Monday, November 29, 2004

a former board member for the Moral Majority, I know ...the possible jettisoning of the gospel for a political agenda

Haynes 1125 :: The Daily Herald, Provo Utah: "Thursday, November 25, 2004 - 12:00 AM | CHARLES C. HAYNES

'My pastor kept asking us to pray for George Bush to win,' a Georgia woman told me last week, 'and most folks seemed to go along with it. So I just kept quiet and secretly prayed for the other side.'

She's not alone. A majority of frequent churchgoers may have voted for President Bush (if surveys are right), but a large minority voted for Sen. John Kerry. Not all Christians -- not even all evangelicals -- are born-again Republicans.
But the word 'Christian' (not unlike the word 'moral') is increasingly tied in the news media to the word 'Republican,' thanks to the successful alliance between Karl Rove and leaders of the religious right. (In one pre-election news account, a minister described comforting a parishioner who anxiously asked if he could remain a Christian and vote for Kerry.)

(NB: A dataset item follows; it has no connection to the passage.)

0.0}}, "anion's_vertical_detachment_energy": {"eV": {"ωB97M-V": 2.19, "PBE0-D3(BJ)": 2.12, "r²SCAN-D4": 2.04, "B2GP-PLYP-D3(BJ)": 2.04, "CCSD(T)": 2.09}, "agreement": "They agree on its sign, and span 0.15 eV (7% of ωB97M-V's).", "of_which_eV": {"spin–orbit": 0.0}}, "the_ion's_relaxation_from_the_neutral's_structure_in_ωB97M-V_eV": -0.75, "the_extra_electron's_orbital_in_the_relaxed_anion_in_ωB97M-V": {"percent_on": {"Zr 4d": 69, "Zr 5s": 12, "Cl 3p": 10, "beyond the free atoms' filled and partly filled shells": 7}, "rms_radius_Å": 1.7, "without_that_electron_it_is_a": "singlet"}}, "breaking": {"a_threshold_is": "The least energy that an electron has to bring, for two parts at rest in their lowest forms. An ion can appear later than that, since no barrier or rate of breaking is calculated, and attachment happens only at the molecule's resonances, which aren't calculated either. A negative threshold means that the step gives out energy. To break a bond into neutrals or an ion pair, an electron usually has to excite the molecule first, which can take several eV more than the energy given. Only the breaks that are listed were calculated, and another, such as one within a ligand or the loss of H2 or HX, may need less.", "breaks": [{"parts": [{"species": "ZrCl2(OSiH3)", "name": "dichloro(siloxo)zirconium", "spins": {"ZrCl2(OSiH3)": "doublet", "ZrCl2(OSiH3)⁺": "singlet", "ZrCl2(OSiH3)⁻": "singlet"}, "in_ωB97M-V_eV": {"adiabatic ionisation energy": 7.31, "adiabatic electron affinity": 1.18}}, {"species": "Cl", "name": "chlorine atom", "spins": {"Cl": "doublet", "Cl⁺": "triplet", "Cl⁻": "singlet"}, "in_ωB97M-V_eV": {"adiabatic ionisation energy": 12.99, "adiabatic electron affinity": 3.59}}], "thresholds": [{"bond dissociation energy at 0 K": "ZrCl3(OSiH3) → ZrCl2(OSiH3) + Cl", "eV": {"ωB97M-V": 4.96, "PBE0-D3(BJ)": 4.95, "r²SCAN-D4": 5.02, "B2GP-PLYP-D3(BJ)": 5.03, "CCSD(T)": 4.98}, "agreement": "They agree on its sign, and span 0.08 eV (2% of ωB97M-V's).", "of_which_eV": {"zero-point": -0.05, "spin–orbit": -0.04}}, {"dissociative ionisation": "e⁻ + ZrCl3(OSiH3) → ZrCl2(OSiH3)⁺ + Cl + 2 e⁻", "eV": {"ωB97M-V": 12.28, "PBE0-D3(BJ)": 12.21, "r²SCAN-D4": 12.26, "B2GP-PLYP-D3(BJ)": 12.28, "CCSD(T)": 12.3}, "agreement": "They agree on its sign, and span 0.09 eV (1% of ωB97M-V's).", "of_which_eV": {"zero-point": -0.03, "spin–orbit": -0.04}, "dissociation_energy_of_ZrCl3(OSiH3)⁺_into_these_in_ωB97M-V_eV": 1.4}, {"dissociative ionisation": "e⁻ + ZrCl3(OSiH3) → ZrCl2(OSiH3) + Cl⁺ + 2 e⁻", "eV": {"ωB97M-V": 17.95, "PBE0-D3(BJ)": 17.93, "r²SCAN-D4": 18.05, "B2GP-PLYP-D3(BJ)": 17.91, "CCSD(T)": 17.88}, "agreement": "They agree on its sign, and span 0.17 eV (1% of ωB97M-V's).", "of_which_eV": {"zero-point": -0.05, "spin–orbit": -0.01}, "dissociation_energy_of_ZrCl3(OSiH3)⁺_into_these_in_ωB97M-V_eV": 7.07}, {"dissociative attachment": "e⁻ + ZrCl3(OSiH3) → ZrCl2(OSiH3)⁻ + Cl", "eV": {"ωB97M-V": 3.78, "PBE0-D3(BJ)": 3.93, "r²SCAN-D4": 4.04, "B2GP-PLYP-D3(BJ)": 3.9, "CCSD(T)": 3.73}, "agreement": "They agree on its sign, and span 0.31 eV (8% of ωB97M-V's).", "of_which_eV": {"zero-point": -0.07, "spin–orbit": -0.04}, "dissociation_energy_of_ZrCl3(OSiH3)⁻_into_these_in_ωB97M-V_eV": 5.1}, {"dissociative attachment": "e⁻ + ZrCl3(OSiH3) → ZrCl2(OSiH3) + Cl⁻", "eV": {"ωB97M-V": 1.38, "PBE0-D3(BJ)": 1.43, "r²SCAN-D4": 1.45, "B2GP-PLYP-D3(BJ)": 1.52, "CCSD(T)": 1.46}, "agreement": "They agree on its sign, and span 0.14 eV (10% of ωB97M-V's).", "of_which_eV": {"zero-point": -0.05, "spin–orbit": 0.0}, "dissociation_energy_of_ZrCl3(OSiH3)⁻_into_these_in_ωB97M-V_eV": 2.69}, {"ion pair": "e⁻ + ZrCl3(OSiH3) → ZrCl2(OSiH3)⁺ + Cl⁻ + e⁻", "eV": {"ωB97M-V": 8.69, "PBE0-D3(BJ)": 8.69, "r²SCAN-D4": 8.69, "B2GP-PLYP-D3(BJ)": 8.78, "CCSD(T)": 8.78}, "agreement": "They agree on its sign, and span 0.09 eV (1% of ωB97M-V's).", "of_which_eV": {"zero-point": -0.03, "spin–orbit": 0.0}}]}, {"parts": [{"species": "ZrCl3", "name": "zirconium trichloride", "spins": {"ZrCl3": "doublet", "ZrCl3⁺": "singlet", "ZrCl3⁻": "singlet"}, "in_ωB97M-V_eV": {"adiabatic ionisation energy": 7.89, "adiabatic electron affinity": 1.42}}, {"species": "SiH3O", "name": "siloxy radical", "spins": {"SiH3O": "doublet", "SiH3O⁺": "singlet", "SiH3O⁻": "singlet"}, "in_ωB97M-V_eV": {"adiabatic ionisation energy, to SiH3O⁺ (rearranged)": 6.13, "adiabatic electron affinity": 3.17}, "notes": ["SiH3O⁺ has 1 stretched or broken Si–H bond (2.31 Å) and 1 new O–H contact at a bonding distance (0.97 Å).", "In the search's def2-SVP, the lowest form with the neutral's bonds is a triplet 5.1 eV higher, which may not be a minimum."]}], "thresholds": [{"bond dissociation energy at 0 K": "ZrCl3(OSiH3) → ZrCl3 + SiH3O", "eV": {"ωB97M-V": 5.65, "PBE0-D3(BJ)": 5.54, "r²SCAN-D4": 5.54, "B2GP-PLYP-D3(BJ)": 5.85, "CCSD(T)": 5.82}, "agreement": "They agree on its sign, and span 0.31 eV (5% of ωB97M-V's).", "of_which_eV": {"zero-point": -0.11, "spin–orbit": 0.0}}, {"dissociative ionisation": "e⁻ + ZrCl3(OSiH3) → ZrCl3⁺ + SiH3O + 2 e⁻", "eV": {"ωB97M-V": 13.54, "PBE0-D3(BJ)": 13.36, "r²SCAN-D4": 13.31, "B2GP-PLYP-D3(BJ)": 13.68, "CCSD(T)": 13.71}, "agreement": "They agree on its sign, and span 0.40 eV (3% of ωB97M-V's).", "of_which_eV": {"zero-point": -0.09, "spin–orbit": 0.0}, "dissociation_energy_of_ZrCl3(OSiH3)⁺_into_these_in_ωB97M-V_eV": 2.66}, {"dissociative ionisation": "e⁻ + ZrCl3(OSiH3) → ZrCl3 + SiH3O⁺ (rearranged) + 2 e⁻", "eV": {"ωB97M-V": 11.78, "PBE0-D3(BJ)": 11.83, "r²SCAN-D4": 11.93, "B2GP-PLYP-D3(BJ)": 11.96, "CCSD(T)": 11.97}, "agreement": "They agree on its sign, and span 0.19 eV (2% of ωB97M-V's).", "of_which_eV": {"zero-point": 0.0, "spin–orbit": 0.0}, "dissociation_energy_of_ZrCl3(OSiH3)⁺_into_these_in_ωB97M-V_eV": 0.91}, {"dissociative attachment": "e⁻ + ZrCl3(OSiH3) → ZrCl3⁻ + SiH3O", "eV": {"ωB97M-V": 4.23, "PBE0-D3(BJ)": 4.25, "r²SCAN-D4": 4.25, "B2GP-PLYP-D3(BJ)": 4.55, "CCSD(T)": 4.37}, "agreement": "They agree on its sign, and span 0.32 eV (8% of ωB97M-V's).", "of_which_eV": {"zero-point": -0.13, "spin–orbit": 0.0}, "dissociation_energy_of_ZrCl3(OSiH3)⁻_into_these_in_ωB97M-V_eV": 5.54}, {"dissociative attachment": "e⁻ + ZrCl3(OSiH3) → ZrCl3 + SiH3O⁻", "eV": {"ωB97M-V": 2.48, "PBE0-D3(BJ)": 2.49, "r²SCAN-D4": 2.45, "B2GP-PLYP-D3(BJ)": 2.65, "CCSD(T)": 2.56}, "agreement": "They agree on its sign, and span 0.20 eV (8% of ωB97M-V's).", "of_which_eV": {"zero-point": -0.11, "spin–orbit": 0.0}, "dissociation_energy_of_ZrCl3(OSiH3)⁻_into_these_in_ωB97M-V_eV": 3.8}, {"ion pair": "e⁻ + ZrCl3(OSiH3) → ZrCl3⁻ + SiH3O⁺ (rearranged) + e⁻", "eV": {"ωB97M-V": 10.36, "PBE0-D3(BJ)": 10.54, "r²SCAN-D4": 10.65, "B2GP-PLYP-D3(BJ)": 10.66, "CCSD(T)": 10.52}, "agreement": "They agree on its sign, and span 0.30 eV (3% of ωB97M-V's).", "of_which_eV": {"zero-point": -0.02, "spin–orbit": 0.0}}]}], "notes": ["In ωB97M-V the lowest dissociative ionisation here is e⁻ + ZrCl3(OSiH3) → ZrCl3 + SiH3O⁺ (rearranged) + 2 e⁻, at 11.78 eV. It's the lowest in the other methods too.", "The lowest whose ion keeps its own bonds is e⁻ + ZrCl3(OSiH3) → ZrCl2(OSiH3)⁺ + Cl + 2 e⁻, at 12.28 eV.", "In ωB97M-V the lowest dissociative attachment here is e⁻ + ZrCl3(OSiH3) → ZrCl2(OSiH3) + Cl⁻, at 1.38 eV. It's the lowest in the other methods too."]}, "structures": [{"species": "ZrCl3(OSiH3)", "spin": "singlet", "in_ωB97X-D3(BJ)": {"parts": [{"part": "Zr", "count": 1, "Hirshfeld_charge_e": 0.72}, {"part": "Cl", "count": 3, "distances_Å": {"Zr–Cl": 2.331}, "Hirshfeld_charge_e": -0.18}, {"part": "OSiH3", "count": 1, "distances_Å": {"Zr–O": 1.891}, "Hirshfeld_charge_e": -0.17}], "angles_degrees": {"Cl–Zr–Cl": [110, 111], "Cl–Zr–O": [108, 109]}, "zero_point_energy_eV": 0.912, "atoms_Å": "Zr 0.000 0.000 0.000; Cl 1.824 0.262 1.428; Cl -1.376 1.881 0.086; Cl -1.202 -1.918 0.560; Si 1.261 -0.385 -3.292; O 0.653 -0.194 -1.765; H 0.728 0.695 -4.152; H 2.737 -0.307 -3.226; H 0.839 -1.707 -3.807"}}, {"species": "ZrCl3(OSiH3)⁺", "spin": "doublet", "⟨S²⟩_in_ωB97M-V": 0.76, "starts_relaxed": {"by the learned potential": 20, "by DFT": 3}, "in_ωB97X-D3(BJ)": {"parts": [{"part": "Zr", "count": 1, "Hirshfeld_charge_e": 0.91, "Hirshfeld_spin": 0.0}, {"part": "Cl", "count": 2, "distances_Å": {"Zr–Cl": 2.426}, "Hirshfeld_charge_e": 0.09, "Hirshfeld_spin": 0.5}, {"part": "Cl", "count": 1, "distances_Å": {"Zr–Cl": 2.285}, "Hirshfeld_charge_e": -0.08, "Hirshfeld_spin": 0.0}, {"part": "OSiH3", "count": 1, "distances_Å": {"Zr–O": 1.842}, "Hirshfeld_charge_e": -0.02, "Hirshfeld_spin": 0.0}], "angles_degrees": {"Cl–Zr–Cl": [67, 119], "Cl–Zr–O": [114, 115]}, "zero_point_energy_eV": 0.909, "atoms_Å": "Zr 0.000 0.000 0.000; Cl 1.275 1.442 1.477; Cl -1.132 2.077 0.539; Cl -0.834 -1.969 0.804; Si 1.233 -0.284 -3.322; O 0.644 -0.107 -1.722; H 1.185 1.064 -3.913; H 2.604 -0.803 -3.176; H 0.321 -1.235 -3.980"}}, {"species": "ZrCl3(OSiH3)⁻", "spin": "doublet", "⟨S²⟩_in_ωB97M-V": 0.75, "starts_relaxed": {"by the learned potential": 20, "by DFT": 3}, "in_ωB97X-D3(BJ)": {"parts": [{"part": "Zr", "count": 1, "Hirshfeld_charge_e": 0.43, "Hirshfeld_spin": 0.84}, {"part": "Cl", "count": 3, "distances_Å": {"Zr–Cl": 2.438}, "Hirshfeld_charge_e": -0.35, "Hirshfeld_spin": 0.04}, {"part": "OSiH3", "count": 1, "distances_Å": {"Zr–O": 1.991}, "Hirshfeld_charge_e": -0.38, "Hirshfeld_spin": 0.04}], "angles_degrees": {"Cl–Zr–Cl": [98, 99, 135], "Cl–Zr–O": [98, 136]}, "zero_point_energy_eV": 0.869, "atoms_Å": "Zr 0.000 0.000 0.000; Cl 2.078 0.533 1.158; Cl -1.429 1.719 0.986; Cl -1.574 -1.860 0.074; Si 1.292 -0.569 -3.305; O 0.771 -0.362 -1.799; H 0.674 0.409 -4.250; H 2.771 -0.395 -3.409; H 0.975 -1.932 -3.822"}}], "notes_on_the_results": {"doubts": ["The methods disagree on the spin of ZrCl3⁻: the triplet is lower in PBE0-D3(BJ), by up to 0.02 eV. The relaxed ZrCl3⁻ is taken as the singlet in every method.", "In the reference determinant of B2GP-PLYP-D3(BJ), ZrCl3⁻ is a mixture of spins (⟨S²⟩ is 0.62, against 0.00 for a pure singlet), which makes B2GP-PLYP-D3(BJ) less sure."]}, "run_times": ["ωB97X-D3(BJ) relaxations of a neutral species, with its vibrations, and its single points in four functionals and with spin–orbit coupling, and its ions at that structure, its Hartree–Fock orbitals and its dipole in small fields, in PySCF, 2 runs (8 to 9 atoms): 578 to 919 s each on 8 vCPUs (AMD EPYC).", "CCSD(T) in a quadruple-zeta basis, in PySCF, 18 runs (4 to 9 atoms): 79 to 6,884 s each on 16 vCPUs (AMD EPYC, Intel Xeon).", "search over the ions' shapes, conformers and spins, with the learned potential OrbMol-v2, 4 runs (4 to 9 atoms): 20 to 43 s each on 4 vCPUs (AMD EPYC).", "ωB97X-D3(BJ) relaxations of a cation, with its vibrations, and its single points in four functionals and with spin–orbit coupling, in PySCF, 2 runs (8 to 9 atoms): 495 to 655 s each on 8 vCPUs (AMD EPYC, Intel Xeon).", "ωB97X-D3(BJ) relaxations of an anion, with its vibrations, and its single points in four functionals and with spin–orbit coupling, in PySCF, 2 runs (8 to 9 atoms): 1,083 to 1,169 s each on 8 vCPUs (AMD EPYC).", "ωB97X-D3(BJ) relaxations of a neutral species, with its vibrations, and its single points in four functionals and with spin–orbit coupling, and its ions at that structure, its Hartree–Fock orbitals and its dipole in small fields, in PySCF, 3 runs (1 to 5 atoms): 20 to 479 s each on 4 vCPUs (AMD EPYC).", "CCSD(T) in a quadruple-zeta basis, in PySCF, 6 runs (1 to 5 atoms): 6 to 59 s each on 4 vCPUs (AMD EPYC, Intel Xeon).", "ωB97X-D3(BJ) relaxations of a cation, with its vibrations, and its single points in four functionals and with spin–orbit coupling, in PySCF, 3 runs (1 to 5 atoms): 14 to 255 s each on 4 vCPUs (AMD EPYC).", "ωB97X-D3(BJ) relaxations of an anion, with its vibrations, and its single points in four functionals and with spin–orbit coupling, in PySCF, 3 runs (1 to 5 atoms): 13 to 1,141 s each on 4 vCPUs (AMD EPYC)."]}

Growing numbers of Christians are alarmed by the hijacking of their faith. In an editorial last week, Robert Parham of the moderate Baptist Center for Ethics vowed to 'take on the religious right more forcefully -- critiquing its false religion and anointment of the GOP as God's Only Party.'

Meanwhile, emboldened by the perception that evangelicals decided the election, Jerry Falwell, James Dobson and other evangelical leaders close to the White House are already lining up to claim the spoils. They expect to have the power to shape the Republican agenda on everything from constitutional amendments to Supreme Court appointments.
...
The unprecedented mobilization of evangelical churches by the Republican Party and religious right leaders may have helped win an election, but it could end badly for people of faith in the pews. History teaches that partisan politics inevitably corrupts religion and divides the church.

As another Dobson, the Rev. Edward Dobson, wrote some years ago in Christianity Today, "the church -- as the church -- cannot allow itself to be co-opted by political action; and pastors and others who speak for the church cannot allow themselves to be distracted from the gospel by partisan engagement. As a former board member for the Moral Majority, I know the potential dangers of this kind of political activity -- the possible jettisoning of the gospel for a political agenda."
...
This threat to religious faith from church-state entanglement is precisely what James Madison warned about during the great battle for disestablishment in Virginia more than 200 years ago. Warning against state support for religion, he argued from history:

"During almost fifteen centuries has the legal establishment of Christianity been on trial. What have been its fruits? More or less in all places, pride and indolence in the Clergy, ignorance and servility in the laity, in both, superstition, bigotry and persecution."

Madison understood then what leaders of the religious right would have Christians forget today: When churches join forces with any political party, they are lured into a Faustian bargain -- trading the authentic power of faith for the fleeting rewards of worldly influence.

Before heeding the voices of false prophets on the far right, Christians would do well to recall the warning of Jesus himself:

"For what shall it profit a man, if he shall gain the whole world and lose his own soul?"